The West Midlands made up 6.7% of all investment, while the North West accounted for 6.5%.
Wales and the South West had the lowest levels of investment, at 0.8% and 1.4% of total value.
Sián Hemming-Metcalfe, operations director at Property Inspect, said: “Commercial property remains one of the clearest indicators of wider economic confidence and what we’re seeing so far in 2026 is a market that is becoming increasingly selective rather than slowing outright.
“There is still a huge amount of capital targeting quality assets, particularly in regions where regeneration, infrastructure investment, and evolving occupier demand are creating long term opportunities.
“Yorkshire is a good example of that shift, with strong average transaction values reflecting growing confidence in regional cities and development corridors outside the traditional London focus.”
Hemming-Metcalfe added: “What is particularly interesting is the spread of activity across Britain.
“London continues to lead in both scale and value, but several regional markets are proving highly resilient and increasingly competitive when it comes to attracting investment.

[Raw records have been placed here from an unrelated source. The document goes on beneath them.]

Computed values

MACE-MPA-0 (machine-learned potential) gives N₁₀TaV₅ in #8 a volume of 11 Å³/atom. DFT-r2SCAN gives the AlLa₃Pd₆Zn₂(101̄0) surface in #164 (film 14.7 angstroms in thickness) a surface energy of 0.9 J/m2. DFT-PBEsol predicts that the Hg_{Ag} defect in silver arsenate (Ag₃AsO₄) in #218 (1-in-12 replacement) has a density of states within about 0.4 eV of the Fermi level of 0.070 states/eV per atom. DFT-PBEsol predicts that the (001) surface of NbWB in Cmcm (7.9 Å film) has a density of states within about 0.2 eV of the Fermi level of 0.671 states/eV per atom. WC gives the AuBa₂Sr₆(111) surface in #225 (film 21.1 angstroms in thickness) (remark: doubtful) a density of states within about 0.2 eV of the Fermi level of 1.319 states/eV per atom. PET-OMat-S (machine-learned potential) predicts that the Al_{Ti}[0] defect in titanium trialuminide (TiAl₃) in #166 (36-atom cell, Ti-rich growth conditions) has a defect formation energy of 0.1 eV. HISS gives the (11-20) surface of HNiOCl in P63mc (5.0 Å film) (remark: doubtful: it includes the strain energy of another functional's geometry) a surface energy of 0.5 J/m2. DFT-PBEsol predicts that a (111)-oriented slab of vanadium (V) (approximately 8 Å thick, with W on the outermost V sites) has a work function of 4.2 eV.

At the r2SCAN+D3(BJ)-ATM level, the point defect O(i)⁰ in Pd1 Pt1 Ru1 Ta1 (Pmmm) (simulation box of 32 atoms) shows a density of states within about 0.4 eV of the Fermi level of 0.570 states/eV per atom.

At the PET-OMat-S (machine-learned potential) level, Co3 Fe5 Pd2(110) (P4/mmm) (thickness t = 7.7 Å) shows a surface energy of 2.08 J/m².

At the LAK level, the point defect Al(Si) (next to 2 Ge and 2 Si) in Ge2 Si1 (C2) (sublattice concentration 1/16) shows a computed widest gap near the Fermi level of 1.296 eV and a computed gap between filled and empty levels of 0.000 eV.

At the SevenNet-l3i5 (machine-learned potential) level, the (100) surface of NbWGe2Si2 (C2/m) (16.3 Å film) shows a surface energy of 0.96 J/m².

DFT results

compound & symmetry & system & theory & result & experiment \\
\hline
wurtzite BeO(11-20) slab & - & 10.8 Å thin film & SCAN & computed electronic band gap 6.82 eV & bulk BeO (P63mc): band gap = 10.6 eV \\
Ga$_2$InP$_3$(010) slab & No. 44 & 11.8 Å thin film & LDA & electron affinity 4.56 eV & - \\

DFT results

dolomite MgCaC2O6, Al on the C site, 1 in 8 by vdW-DF-C09 → net spin moment of the cell 1 μB, largest spin moment on one atom 0.298 μB
L12 PdFe3 in Pm-3m, (111) surface plane, 8.6 Å film by r2SCAN meta-GGA (remark: doubtful: it includes the strain energy of another functional's geometry) → surface energy 2.02 J/m2
GaLaMg in P-62m by LAK → density of states within about 0.4 eV of the Fermi level 0.384 states/eV per atom
chalcopyrite MgSiN2 by DFT (PBE) → calculated smallest direct gap 3.700 eV; vs measured: MgSiN2 (Pna21): smallest direct gap 6.35 eV (film, optical transmittance)
W4Ti in C2/m, (100) surface plane, 6.4 Å film by DFT (PBEsol) → work function 4.44 eV
GaAl2P2As in P3m1 by DFT (PBE) → volume 21.7 Å³/atom
AlTaO4 in C2/m by DFT (PBEsol) (remark: doubtful: it includes the strain energy of another functional's geometry) → formation energy -2.96 eV/atom
Th2Se3S3 in Pm by DFT-LDA → formation energy -1.48 eV/atom
Ca3BN3 in P4/mmm, (110) surface, 12.5 Å film by revPBE+D3(BJ) (remark: doubtful: it includes the strain energy of another functional's geometry) → surface energy 1.00 J/m2
SbNbS4 in P2/m, 2D slab, 2 layers by DFT (PBE) → work function 5.60 eV
L21 SnMgNi2 by DFT (PBE) → density of states within about 0.2 eV of the Fermi level 0.499 states/eV per atom, mean Fermi velocity 6.471 10⁵ m/s
wurtzite InSb in P63mc, (10-10) surface, 16.2 Å film by WC → ionization energy 4.46 eV; vs measured: InSb (F-43m): ionisation energy 4.77 eV
PtNiAl3 in P3m1 by DFT (PBE) → bulk modulus 139 GPa
NiCo3Si2 in Pm by DFT (PBEsol) → volume 10.3 Å³/atom
In2AsSb in Pmn21, (100) surface plane, 4.5 Å film by DFT (PBE) → calculated smallest direct gap 1.419 eV; vs measured: InAs0.50Sb0.50 (alloy, zinc blende, F-43m): band gap 0.11 eV (film, 5 K, magneto-infrared transmission)
GeBiSbTe4 in Pm, 2D slab, 1 layer by rev-vdW-DF2 (remark: doubtful) → electron affinity 5.01 eV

* Li2BiSbO6 (#146), biaxial ε∥ = -0.8%, (0001) plane: DFT (PBEsol) electron effective mass 0.45 electron masses
* Nb3CN2 (#164), biaxial ε∥ = -2.4%, (0001) plane: DFT (PBEsol) calculated band gap 0.00 eV
* Ga2S2Se (P-3m1), at 1.5 GPa: DFT (PBE) calculated band gap 0.00 eV
* PdNiGe2 (Pmn21), +2.25% biaxial strain in the (001) plane, other dimensions held: r2SCAN meta-GGA density of states within about 0.2 eV of the Fermi level 0.312 states/eV per atom, energy relative to the unstrained cell 13.72 meV/atom, mean in-plane stress, positive in tension 6.411 GPa
* Fe2CoNi (#123), -2.25% strain applied along the [100] axis: rev-vdW-DF2 (remark: doubtful: it includes the strain energy of another functional's geometry) energy relative to the unstrained cell 2.642 meV/atom
* InSn (#194): DFT (PBEsol) density 6.849 g/cm³, mean distance to the nearest neighbour 3.059 Å, lattice constant a 4.502 Å, lattice constant c 6.451 Å, mean distance from the In site to its 8 nearest neighbours 3.101 Å
* W2MoReTe8 (Pm), at 2 GPa: DFT-LDA density of states within about 0.4 eV of the Fermi level 0.411 states/eV per atom
* InGa3AlN5 (#1), P1-ordered, unlike-pair fraction 60%: GFN1-xTB (tight binding) volume 13.5 Å³ per atom
* Ti3VB4 (#6): PET-MAD-S 1.6 (machine-learned potential) bulk modulus 181 GPa
* LiCu3O2 (#166): DFT (PBEsol) hole mass (harmonic mean over directions) 0.482 m_e, shear modulus (Hill average) 8.62 GPa, Young's modulus (Hill average) 25.12 GPa, elastic constant C11 110.2 GPa, elastic constant C12 98.16 GPa
* HfSn2S3Se3 (#8): rev-vdW-DF2 volume 24.6 Å³ per atom
* NdIr3B2 (P6/mmm): DFT (PBEsol) magnetic moment 0.55 μB per atom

“Investors are looking far more closely at fundamentals such as connectivity, local growth strategies, and sector diversity.”
She said: “With UKREiiF taking place next week, the industry conversation will naturally focus on where future investment is heading.
“The data suggests there is growing recognition that some of the strongest opportunities are being driven by regional markets with ambitious regeneration plans and long term infrastructure pipelines.”